I am going to make each of my posts short so if I loose them here, I won,t have poured my heart out for nothing.
I HAVE to tell you why I chose YOU to befriend...it was your PICTURE! I am guessing that is you and Larry? I took one look at that picture and to me, it looked EXACTLY like one of those pictures that come with a frame you buy in the store. It was wonderful. Which person are u? You will have to excuse me if I get information wrong...I have a very hard time focusing on who is who. Steve is your new love, right?
You can swear all you want with me. I don,t care. Words only have power if u let them. Ok I am going to see if this posts..if it does, I will send u a second post about who I am than you for responding.
Hi Chuck. Thinking about you. Haven't seen any posts from you recently which has me worried. I'm aware you have health issues but if you're able to, please check in. I'm sending extra prayers your way.

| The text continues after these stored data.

Relaxed structures: Na2UI6

Sheets with different numbers of (0001) layers were taken from layered Na2UI6, stacked as in the bulk. Each sheet stands free in vacuum, and its atoms and in-plane lattice relaxed.

Na2UI6 (R-3), spin-polarized, relaxed in rVV10 (doubtful: the run may have ended in a false, metastable or unconverged electronic or spin state):
{"group": "R-3", "cell": {"a": 7.715, "c": 20.681}, "sites": [["I", "18f", 0.0064, 0.3219, 0.0877], ["Na", "6c", 0, 0, 0.3304], ["U", "3a", 0, 0, 0]]}

Na2UI6 (R-3), spin-polarized, relaxed in LDA+U (doubtful: the run may have ended in a false, metastable or unconverged electronic or spin state):
{"group": "R-3", "cell": {"a": 7.486, "c": 20.267}, "sites": [["I", "18f", 0.0072, 0.3481, 0.7551], ["Na", "6c", 0, 0, 0.3302], ["U", "3a", 0, 0, 0]]}

Na2UI6 (R-3), spin-polarized, relaxed in r2SCAN+D3(BJ) (doubtful: the run may have ended in a false, metastable or unconverged electronic or spin state):
{"group": "R-3", "cell": {"a": 7.74, "c": 20.801}, "sites": [["I", "18f", 0.0039, 0.6841, 0.085], ["Na", "6c", 0, 0, 0.3317], ["U", "3a", 0, 0, 0]]}

A sheet of Na2UI6 (R-3), 1 layer, spin-polarized, relaxed in rVV10:
9
Lattice="7.7116 0 0 -3.8558 6.6784 0 0 0 16.6257" pbc="T T F"
I -1.22 2.132 6.494
I 2.62 4.556 6.494
I -1.4 6.669 6.494
U 0 0 8.313
Na 3.856 2.226 8.298
Na 0 4.452 8.328
I 5.256 0.009 10.132
I 1.236 2.122 10.132
I 5.076 4.547 10.132

A sheet of Na2UI6 (R-3), 1 layer, spin-polarized, relaxed in LDA+U:
9
Lattice="7.4954 0 0 -3.7477 6.4912 0 0 0 16.6257" pbc="T T F"
I -1.194 2.088 6.535
I 2.536 4.413 6.535
I -1.342 6.481 6.535
U 0 0 8.313
Na 3.748 2.164 8.298
Na 0 4.327 8.327
I 5.09 0.01 10.091
I 1.212 2.078 10.091
I 4.942 4.403 10.091

A sheet of Na2UI6 (R-3), 1 layer, spin-polarized, relaxed in r2SCAN+D3(BJ):
9
Lattice="7.7239 0 0 -3.862 6.6891 0 0 0 16.6257" pbc="T T F"
I -1.216 2.116 6.521
I 2.638 4.578 6.521
I -1.421 6.684 6.521
U 0 0 8.313
Na 3.862 2.23 8.305
Na 0 4.459 8.321
I 5.283 0.005 10.105
I 1.224 2.111 10.105
I 5.078 4.573 10.105

A sheet of Na2UI6 (R-3), 2 layers, spin-polarized, relaxed in rVV10:
18
Lattice="7.707 0 0 -3.8535 6.6745 0 0 0 23.5195" pbc="T T F"
I -1.211 2.143 6.48
I 2.603 4.554 6.48
I -1.392 6.652 6.48
U 0 0 8.289
Na 3.854 2.225 8.267
Na 0 4.45 8.343
I 5.258 0.03 10.118
I 1.251 2.106 10.118
I 5.052 4.538 10.118
I -1.251 2.344 13.402
I 2.449 4.42 13.402
I -1.198 6.586 13.402
Na 0 0 15.177
U 0 4.45 15.23
Na 3.854 2.225 15.253
I 1.211 2.307 17.039
I -2.462 4.472 17.039
I 1.25 6.57 17.039

A sheet of Na2UI6 (R-3), 2 layers, spin-polarized, relaxed in LDA+U:
18
Lattice="7.5019 0 0 -3.7509 6.4968 0 0 0 23.5195" pbc="T T F"
I -1.187 2.102 6.611
I 2.524 4.418 6.611
I -1.337 6.474 6.611
U 0 0 8.377
Na 3.751 2.166 8.361
Na 0 4.331 8.43
I 5.108 0.029 10.172
I 1.222 2.058 10.172
I 4.923 4.41 10.172
I -1.222 2.273 13.347
I 2.393 4.303 13.347
I -1.172 6.418 13.347
Na 0 0 15.089
U 0 4.331 15.142
Na 3.751 2.166 15.158
I 1.187 2.23 16.908
I -2.414 4.354 16.908
I 1.226 6.41 16.908

A sheet of Na2UI6 (R-3), 2 layers, spin-polarized, relaxed in r2SCAN+D3(BJ):
18
Lattice="7.7112 0 0 -3.8556 6.6781 0 0 0 23.5195" pbc="T T F"
I -1.208 2.125 6.468
I 2.619 4.57 6.468
I -1.412 6.662 6.468
Na 3.856 2.226 8.242
U 0 0 8.252
Na 0 4.452 8.296
I 5.277 0.023 10.049
I 1.237 2.097 10.049
I 5.053 4.558 10.049
I -1.237 2.356 13.47
I 2.434 4.429 13.47
I -1.197 6.572 13.47
Na 0 0 15.223
Na 3.856 2.226 15.277
U 0 4.452 15.268
I 1.208 2.327 17.051
I -2.444 4.468 17.051
I 1.236 6.56 17.051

Chuck,Sorry to hear of your losses as well,especially last April of your husband.We all share similar feelings and I'm glad that I've found this group,I can say whatever may be on my mind without judgment and even if no one responds,it's good to release it.Some people/ family don't know what to say so I usually respond with I'm ok when anyone asks.elyse sister of Lee 6/13/59-5/28/14.I posted on the main wall a suggestion of each member posting this at end,so we can send a remembrance to each other,I thought it was a nice gesture,what do you think?

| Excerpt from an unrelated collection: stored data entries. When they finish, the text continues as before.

Relaxed structures from a DFT study of RuCp2 adsorbed on bare rutile TiO2(110)

They can include metastable forms and reference structures, such as a clean host or a free molecule. Learned potentials proposed many of the starting structures, and made any amorphous part.

A slab (C10H22O78RuTi36), relaxed in r2SCAN+rVV10 with the first 54 atoms held:
147
Lattice="10.9719 0 0 3.3121 10.4601 0 0 0 31" pbc="T T F"
H 0.693 0.504 5
H 3.074 2.247 5
H 5.455 3.991 5
H 7.835 5.734 5
H 10.216 7.477 5
H 12.597 9.221 5
H 6.201 1.511 5.433
O 2.484 1.582 5.391
O 4.865 3.325 5.391
H 8.581 3.255 5.433
H 10.962 4.998 5.433
O 7.245 5.068 5.391
H 2.371 6.741 5.433
O 9.626 6.812 5.391
H 4.751 8.485 5.433
O 12.007 8.555 5.391
H 7.132 10.228 5.433
O 3.415 10.299 5.391
O 6.676 0.872 6.001
O 9.057 2.615 6.001
O 11.438 4.358 6.001
O 2.846 6.102 6.001
O 5.227 7.845 6.001
O 7.608 9.588 6.001
Ti 0 0 7.27
Ti 5.486 0 7.27
O 9.032 0.152 7.27
O 4.321 1.591 7.27
Ti 2.381 1.743 7.27
Ti 7.867 1.743 7.27
O 11.413 1.895 7.27
O 6.701 3.335 7.27
Ti 4.761 3.487 7.27
Ti 10.247 3.487 7.27
O 2.821 3.639 7.27
O 9.082 5.078 7.27
Ti 1.656 5.23 7.27
Ti 7.142 5.23 7.27
O 5.202 5.382 7.27
O 11.463 6.821 7.27
Ti 4.037 6.973 7.27
Ti 9.523 6.973 7.27
O 7.583 7.125 7.27
O 2.871 8.565 7.27
Ti 6.417 8.717 7.27
Ti 11.903 8.717 7.27
O 9.963 8.869 7.27
O 5.252 10.308 7.27
O 6.676 0.872 8.538
O 9.057 2.615 8.538
O 11.438 4.358 8.538
O 2.846 6.102 8.538
O 5.227 7.845 8.538
O 7.608 9.588 8.538
O 2.395 1.724 9.315
O 4.778 3.468 9.306
O 7.164 5.215 9.304
O 9.546 6.959 9.304
O 11.931 8.706 9.306
O 3.341 10.451 9.315
O 8.642 0.693 10.548
Ti 1.229 0.835 10.501
Ti 3.601 2.569 10.475
O 2.433 4.181 10.547
Ti 5.982 4.32 10.459
O 4.812 5.917 10.541
Ti 8.373 6.063 10.464
O 7.197 7.663 10.541
Ti 10.758 7.816 10.459
O 9.581 9.41 10.541
Ti 13.145 9.559 10.476
O 4.74 1.026 10.564
O 11.024 2.437 10.556
O 7.119 2.771 10.561
O 9.501 4.516 10.561
O 11.884 6.26 10.561
O 3.294 8.002 10.564
O 5.673 9.744 10.579
Ti 6.708 0.841 10.681
Ti 9.087 2.581 10.681
Ti 11.47 4.326 10.681
Ti 2.876 6.069 10.681
Ti 5.26 7.809 10.679
Ti 7.642 9.552 10.678
O 4.776 3.481 11.843
O 7.154 5.223 11.84
O 9.539 6.969 11.839
O 11.917 8.71 11.843
O 2.401 1.753 11.859
O 3.31 10.454 11.86
O 6.697 0.849 12.529
O 9.074 2.596 12.524
O 11.461 4.344 12.524
O 2.872 6.082 12.529
O 5.257 7.793 12.52
O 7.658 9.551 12.52
Ti 4.776 3.47 13.636
Ti 7.161 5.21 13.632
Ti 9.548 6.958 13.632
Ti 11.927 8.706 13.636
Ti 2.396 1.72 13.676
Ti 3.341 10.448 13.678
O 5.263 10.307 13.833
O 11.461 1.843 13.937
O 9.073 5.103 13.948
O 9.075 0.093 13.972
O 4.319 1.616 13.963
Ti 7.885 1.728 14.007
O 6.691 3.358 13.954
Ti 10.266 3.476 13.999
O 2.876 3.588 13.973
Ti 1.679 5.216 14.008
O 5.254 5.323 13.976
O 11.455 6.847 13.954
Ti 4.058 6.952 14.007
O 7.637 7.064 13.965
O 2.861 8.582 13.963
Ti 6.449 8.688 13.982
O 10.016 8.81 13.977
Ti 8.825 10.443 14.007
O 6.696 0.856 15.08
O 9.065 2.618 15.066
O 11.444 4.36 15.067
O 2.867 6.087 15.08
O 5.25 7.84 15.065
O 7.617 9.575 15.065
H 3.079 0.575 16.402
H 4.232 9.441 16.389
C 0.907 0.043 16.598
C 2.067 0.898 16.607
C 10.747 0.838 16.977
C 1.637 2.211 16.99
H 9.725 0.501 17.053
H 2.26 3.088 17.079
C 11.202 2.168 17.222
H 10.582 3.006 17.493
Ru 1.224 0.805 18.605
H 4.883 8.614 19.773
H 6.999 10.28 19.82
C 4.861 9.659 20.041
C 2.669 0.081 20.066
C 3.702 10.406 20.419
C 2.205 1.375 20.459
H 13.67 10.02 20.497
H 2.813 2.259 20.573
C 0.797 1.29 20.682
H 11.126 2.098 20.992

A slab (C10H22O78RuTi36), relaxed in r2SCAN+rVV10 with the first 54 atoms held:
147
Lattice="10.9719 0 0 3.3121 10.4601 0 0 0 31" pbc="T T F"
H 0.693 0.504 5
H 3.074 2.247 5
H 5.455 3.991 5
H 7.835 5.734 5
H 10.216 7.477 5
H 12.597 9.221 5
H 6.201 1.511 5.433
O 2.484 1.582 5.391
O 4.865 3.325 5.391
H 8.581 3.255 5.433
H 10.962 4.998 5.433
O 7.245 5.068 5.391
H 2.371 6.741 5.433
O 9.626 6.812 5.391
H 4.751 8.485 5.433
O 12.007 8.555 5.391
H 7.132 10.228 5.433
O 3.415 10.299 5.391
O 6.676 0.872 6.001
O 9.057 2.615 6.001
O 11.438 4.358 6.001
O 2.846 6.102 6.001
O 5.227 7.845 6.001
O 7.608 9.588 6.001
Ti 0 0 7.27
Ti 5.486 0 7.27
O 9.032 0.152 7.27
O 4.321 1.591 7.27
Ti 2.381 1.743 7.27
Ti 7.867 1.743 7.27
O 11.413 1.895 7.27
O 6.701 3.335 7.27
Ti 4.761 3.487 7.27
Ti 10.247 3.487 7.27
O 2.821 3.639 7.27
O 9.082 5.078 7.27
Ti 1.656 5.23 7.27
Ti 7.142 5.23 7.27
O 5.202 5.382 7.27
O 11.463 6.821 7.27
Ti 4.037 6.973 7.27
Ti 9.523 6.973 7.27
O 7.583 7.125 7.27
O 2.871 8.565 7.27
Ti 6.417 8.717 7.27
Ti 11.903 8.717 7.27
O 9.963 8.869 7.27
O 5.252 10.308 7.27
O 6.676 0.872 8.538
O 9.057 2.615 8.538
O 11.438 4.358 8.538
O 2.846 6.102 8.538
O 5.227 7.845 8.538
O 7.608 9.588 8.538
O 2.39 1.727 9.314
O 4.775 3.474 9.305
O 7.159 5.22 9.305
O 9.541 6.965 9.303
O 11.928 8.712 9.307
O 3.336 10.455 9.316
Ti 1.222 0.838 10.501
Ti 3.596 2.576 10.47
Ti 5.983 4.321 10.461
Ti 8.367 6.073 10.464
Ti 10.757 7.817 10.458
Ti 13.14 9.565 10.481
O 8.642 0.696 10.555
O 4.74 1.03 10.558
O 11.022 2.439 10.568
O 7.114 2.774 10.552
O 2.43 4.18 10.552
O 9.498 4.52 10.552
O 4.811 5.923 10.55
O 11.883 6.265 10.552
O 7.194 7.667 10.55
O 3.289 8.001 10.56
O 9.575 9.412 10.551
O 5.671 9.746 10.567
Ti 6.704 0.842 10.682
Ti 9.082 2.59 10.678
Ti 11.463 4.334 10.679
Ti 2.876 6.072 10.681
Ti 5.254 7.817 10.68
Ti 7.636 9.562 10.682
O 4.775 3.479 11.842
O 7.154 5.222 11.84
O 9.539 6.968 11.839
O 11.916 8.708 11.843
O 2.413 1.736 11.855
O 3.323 10.437 11.865
O 6.692 0.861 12.529
O 9.047 2.619 12.519
O 11.447 4.376 12.519
O 2.861 6.084 12.528
O 5.243 7.827 12.523
O 7.63 9.574 12.526
Ti 4.771 3.474 13.636
Ti 7.15 5.224 13.632
Ti 9.538 6.971 13.631
Ti 11.921 8.711 13.636
Ti 0.018 0 13.689
Ti 2.386 1.733 13.666
O 11.442 1.874 13.841
O 5.241 10.338 13.934
O 9.066 0.102 13.966
O 4.312 1.625 13.965
Ti 7.873 1.738 14.005
O 6.684 3.369 13.968
Ti 10.251 3.492 13.981
O 2.866 3.593 13.974
O 9.063 5.114 13.957
Ti 1.67 5.227 14.009
O 5.244 5.33 13.96
O 11.446 6.854 13.968
Ti 4.05 6.962 14.003
O 7.628 7.076 13.957
O 2.851 8.589 13.963
Ti 6.435 8.705 13.999
O 10.008 8.82 13.962
Ti 8.813 10.453 14.01
O 6.69 0.866 15.08
O 9.081 2.606 15.063
O 11.446 4.343 15.066
O 2.858 6.097 15.079
O 5.254 7.816 15.063
O 7.629 9.566 15.071
H 10.163 0.988 16.354
H 1.286 2.663 16.464
C 11.181 0.696 16.573
C 1.329 1.599 16.65
C 3.99 9.847 16.933
C 2.478 0.836 17.039
H 3.402 8.942 16.962
H 3.48 1.213 17.171
C 5.383 9.94 17.22
H 6.027 9.118 17.485
Ru 0.964 0.746 18.609
H 9.39 1.608 19.744
H 11.453 3.336 19.864
C 10.403 1.367 20.028
C 11.496 2.282 20.09
C 10.888 0.073 20.393
H 13.615 9.628 20.444
C 1.686 1.554 20.493
H 2.674 1.965 20.633
C 1.309 0.19 20.684
H 5.274 9.848 20.992

A slab (C10H22O78RuTi36), relaxed in r2SCAN+rVV10 with the first 54 atoms held:
147
Lattice="10.9719 0 0 3.3121 10.4601 0 0 0 31" pbc="T T F"
H 0.693 0.504 5
H 3.074 2.247 5
H 5.455 3.991 5
H 7.835 5.734 5
H 10.216 7.477 5
H 12.597 9.221 5
H 6.201 1.511 5.433
O 2.484 1.582 5.391
O 4.865 3.325 5.391
H 8.581 3.255 5.433
H 10.962 4.998 5.433
O 7.245 5.068 5.391
H 2.371 6.741 5.433
O 9.626 6.812 5.391
H 4.751 8.485 5.433
O 12.007 8.555 5.391
H 7.132 10.228 5.433
O 3.415 10.299 5.391
O 6.676 0.872 6.001
O 9.057 2.615 6.001
O 11.438 4.358 6.001
O 2.846 6.102 6.001
O 5.227 7.845 6.001
O 7.608 9.588 6.001
Ti 0 0 7.27
Ti 5.486 0 7.27
O 9.032 0.152 7.27
O 4.321 1.591 7.27
Ti 2.381 1.743 7.27
Ti 7.867 1.743 7.27
O 11.413 1.895 7.27
O 6.701 3.335 7.27
Ti 4.761 3.487 7.27
Ti 10.247 3.487 7.27
O 2.821 3.639 7.27
O 9.082 5.078 7.27
Ti 1.656 5.23 7.27
Ti 7.142 5.23 7.27
O 5.202 5.382 7.27
O 11.463 6.821 7.27
Ti 4.037 6.973 7.27
Ti 9.523 6.973 7.27
O 7.583 7.125 7.27
O 2.871 8.565 7.27
Ti 6.417 8.717 7.27
Ti 11.903 8.717 7.27
O 9.963 8.869 7.27
O 5.252 10.308 7.27
O 6.676 0.872 8.538
O 9.057 2.615 8.538
O 11.438 4.358 8.538
O 2.846 6.102 8.538
O 5.227 7.845 8.538
O 7.608 9.588 8.538
O 2.404 1.728 9.304
O 4.789 3.475 9.306
O 7.171 5.22 9.316
O 9.538 6.953 9.316
O 11.92 8.697 9.306
O 3.334 10.444 9.304
O 8.642 0.686 10.541
Ti 1.229 0.835 10.464
O 11.027 2.432 10.541
Ti 3.614 2.587 10.46
O 2.439 4.178 10.541
Ti 6.001 4.33 10.476
O 4.812 5.922 10.548
Ti 8.37 6.067 10.501
Ti 10.741 7.801 10.476
O 9.575 9.41 10.548
Ti 13.123 9.55 10.46
O 4.742 1.029 10.561
O 7.123 2.771 10.565
O 9.503 4.513 10.579
O 11.882 6.255 10.565
O 7.194 7.666 10.556
O 3.289 8 10.562
O 5.671 9.745 10.561
Ti 6.705 0.84 10.681
Ti 9.088 2.58 10.678
Ti 11.471 4.324 10.678
Ti 2.877 6.072 10.681
Ti 5.256 7.813 10.681
Ti 7.639 9.558 10.681
O 2.398 1.737 11.84
O 4.776 3.479 11.844
O 11.918 8.709 11.843
O 3.325 10.451 11.84
O 7.14 5.223 11.861
O 9.542 6.981 11.861
O 6.701 0.851 12.529
O 9.086 2.564 12.519
O 11.487 4.32 12.521
O 2.866 6.077 12.529
O 5.245 7.824 12.524
O 7.631 9.573 12.524
Ti 2.406 1.726 13.632
Ti 4.785 3.474 13.637
Ti 11.919 8.698 13.637
Ti 3.331 10.439 13.632
Ti 7.17 5.217 13.678
Ti 9.538 6.949 13.677
O 9.091 5.076 13.838
O 7.63 7.071 13.938
O 5.243 10.332 13.948
O 9.084 0.091 13.975
O 4.314 1.615 13.954
Ti 7.887 1.72 14.006
O 11.467 1.833 13.964
O 6.691 3.351 13.966
Ti 10.279 3.457 13.983
O 2.874 3.578 13.976
Ti 1.683 5.211 14.008
O 5.245 5.322 13.972
O 11.46 6.844 13.964
Ti 4.056 6.955 14.007
O 2.861 8.587 13.953
Ti 6.435 8.704 13.997
O 10.018 8.816 13.974
Ti 8.821 10.444 14.007
O 6.697 0.854 15.079
O 9.082 2.603 15.064
O 11.447 4.344 15.066
O 2.867 6.084 15.08
O 5.233 7.848 15.066
O 7.614 9.588 15.067
H 8.144 4.191 16.404
H 10.256 5.849 16.454
C 8.098 5.252 16.611
C 9.23 6.142 16.635
H 5.921 5.648 17.015
C 6.934 6.016 16.954
C 8.754 7.445 16.999
H 9.348 8.341 17.094
C 7.344 7.361 17.2
H 6.693 8.182 17.45
Ru 8.343 6.039 18.617
H 8.781 3.413 19.814
H 10.813 5.179 19.913
C 8.701 4.457 20.072
C 9.777 5.393 20.126
C 7.497 5.15 20.411
H 6.51 4.718 20.46
C 9.24 6.664 20.498
H 9.801 7.577 20.625
C 7.831 6.513 20.677
H 7.141 7.292 20.963

A slab (C10H22O78RuTi36), relaxed in r2SCAN+rVV10 with the first 54 atoms held:
147
Lattice="10.9719 0 0 3.3121 10.4601 0 0 0 31" pbc="T T F"
H 0.693 0.504 5
H 3.074 2.247 5
H 5.455 3.991 5
H 7.835 5.734 5
H 10.216 7.477 5
H 12.597 9.221 5
H 6.201 1.511 5.433
O 2.484 1.582 5.391
O 4.865 3.325 5.391
H 8.581 3.255 5.433
H 10.962 4.998 5.433
O 7.245 5.068 5.391
H 2.371 6.741 5.433
O 9.626 6.812 5.391
H 4.751 8.485 5.433
O 12.007 8.555 5.391
H 7.132 10.228 5.433
O 3.415 10.299 5.391
O 6.676 0.872 6.001
O 9.057 2.615 6.001
O 11.438 4.358 6.001
O 2.846 6.102 6.001
O 5.227 7.845 6.001
O 7.608 9.588 6.001
Ti 0 0 7.27
Ti 5.486 0 7.27
O 9.032 0.152 7.27
O 4.321 1.591 7.27
Ti 2.381 1.743 7.27
Ti 7.867 1.743 7.27
O 11.413 1.895 7.27
O 6.701 3.335 7.27
Ti 4.761 3.487 7.27
Ti 10.247 3.487 7.27
O 2.821 3.639 7.27
O 9.082 5.078 7.27
Ti 1.656 5.23 7.27
Ti 7.142 5.23 7.27
O 5.202 5.382 7.27
O 11.463 6.821 7.27
Ti 4.037 6.973 7.27
Ti 9.523 6.973 7.27
O 7.583 7.125 7.27
O 2.871 8.565 7.27
Ti 6.417 8.717 7.27
Ti 11.903 8.717 7.27
O 9.963 8.869 7.27
O 5.252 10.308 7.27
O 6.676 0.872 8.538
O 9.057 2.615 8.538
O 11.438 4.358 8.538
O 2.846 6.102 8.538
O 5.227 7.845 8.538
O 7.608 9.588 8.538
O 2.395 1.722 9.315
O 4.779 3.468 9.305
O 7.164 5.214 9.304
O 9.546 6.958 9.304
O 11.932 8.706 9.307
O 3.34 10.449 9.316
O 8.642 0.692 10.548
Ti 1.228 0.831 10.501
Ti 3.601 2.568 10.471
O 2.433 4.18 10.547
Ti 5.985 4.317 10.461
O 4.812 5.917 10.541
Ti 8.375 6.062 10.464
O 7.197 7.662 10.541
Ti 10.759 7.814 10.458
O 9.581 9.409 10.541
Ti 13.146 9.557 10.48
O 4.74 1.026 10.563
O 11.024 2.436 10.555
O 7.119 2.77 10.561
O 9.502 4.516 10.561
O 11.884 6.259 10.562
O 3.294 8.001 10.566
O 5.673 9.743 10.579
Ti 6.708 0.839 10.68
Ti 9.089 2.579 10.68
Ti 11.471 4.325 10.681
Ti 2.877 6.068 10.681
Ti 5.261 7.807 10.678
Ti 7.643 9.551 10.679
O 4.776 3.479 11.843
O 7.155 5.221 11.84
O 9.539 6.968 11.839
O 11.916 8.709 11.843
O 2.401 1.752 11.857
O 3.312 10.453 11.864
O 6.696 0.849 12.528
O 9.075 2.594 12.523
O 11.461 4.342 12.525
O 2.872 6.079 12.529
O 5.258 7.794 12.52
O 7.657 9.551 12.52
Ti 4.776 3.469 13.636
Ti 7.162 5.209 13.632
Ti 9.547 6.958 13.631
Ti 11.926 8.704 13.637
Ti 2.396 1.72 13.668
Ti 3.341 10.446 13.687
O 5.265 10.309 13.838
O 11.462 1.841 13.94
O 9.073 5.102 13.948
O 9.075 0.092 13.972
O 4.316 1.614 13.966
Ti 7.884 1.726 14.004
O 6.69 3.356 13.952
Ti 10.265 3.474 13.998
O 2.875 3.586 13.973
Ti 1.677 5.213 14.01
O 5.254 5.321 13.976
O 11.455 6.845 13.954
Ti 4.057 6.949 14.006
O 7.636 7.062 13.965
O 2.859 8.579 13.96
Ti 6.447 8.686 13.983
O 10.015 8.808 13.976
Ti 8.823 10.442 14.009
O 6.697 0.854 15.079
O 9.06 2.62 15.063
O 11.445 4.355 15.07
O 2.867 6.086 15.08
O 5.248 7.838 15.065
O 7.619 9.57 15.066
H 4.054 9.365 16.384
H 2.975 0.392 16.466
C 4.087 10.426 16.592
C 1.975 0.758 16.652
C 10.643 0.815 16.944
H 9.603 0.53 16.983
C 1.6 2.091 17.024
H 2.265 2.933 17.142
C 11.157 2.118 17.211
H 10.572 2.986 17.466
Ru 1.059 0.701 18.618
H 4.417 8.493 19.8
H 6.693 9.931 19.891
C 4.497 9.536 20.064
C 5.703 10.298 20.111
C 3.414 10.399 20.416
C 2.053 1.174 20.492
H 13.345 10.12 20.473
H 2.746 1.992 20.616
C 0.639 1.236 20.683
H 11.048 2.107 20.977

Chuck, my new friend......As far as I'm concerned, you're just a man going through the same heartbreaking loss we all are.....the loss of our soulmates. I too was apprehensive about posting on a forum such as this for the same reason, how do you know what/who is real or fake. I came to realize very quickly through the comments I read that we are all very real and offering helping hands to each other.

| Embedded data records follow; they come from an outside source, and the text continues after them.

Relaxed structures from a DFT study of W on Sc's site in ScAl7N8 (Cm)

They can include metastable forms and reference structures, such as a clean host or a free molecule. Learned potentials proposed many of the starting structures, and made any amorphous part.

A periodic cell (Al28N32Sc3W, charge -3), relaxed in r2SCAN:
64
Lattice="-5.0116 6.3218 5.4805 5.0116 6.3218 -5.4805 -5.0257 6.3218 -5.484" pbc="T T T"
Al 0.028 11.142 -8.326
N -0.625 9.534 -7.47
Al -2.501 9.519 -7.357
Al -2.448 12.655 -7.301
N -0.532 12.653 -7.262
W -4.297 6.344 -5.5
Al -0.25 6.331 -5.478
N 1.747 6.332 -5.476
Al -4.96 9.302 -5.478
Sc -0.065 9.531 -5.493
N 2.002 9.459 -5.493
N -2.977 9.572 -5.482
N -2.963 12.658 -5.473
N -2.991 15.749 -5.478
Al -4.972 15.98 -5.475
Al 2.48 7.849 -4.573
N -5.59 10.905 -4.562
N -5.592 14.39 -4.562
N -5.728 7.899 -4.53
N -0.609 7.893 -4.451
Al -2.515 7.97 -4.498
Al -2.45 11.123 -4.512
Al -2.45 14.193 -4.512
N -5.71 17.409 -4.541
N -0.569 11.195 -4.43
Al -4.984 7.843 -2.845
Al -5.004 11.017 -2.789
Al -5.002 14.287 -2.789
N -3.065 4.698 -2.657
Al 0.018 4.745 -2.713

One of Ken's good friends is gay and has been with his partner for over 30 years. They were lucky enough to get married a few years ago. Ken and I would go out with them in the same way we would any other couple. We would go to dinner, walk around a lake near us, go out for an ice cream etc. We would talk about the same things anybody else would. It was of no concern to us what other people may have thought. I want you to feel comfortable and safe here. Love is love and that's it. Gay or straight doesn't matter.....at least not to me.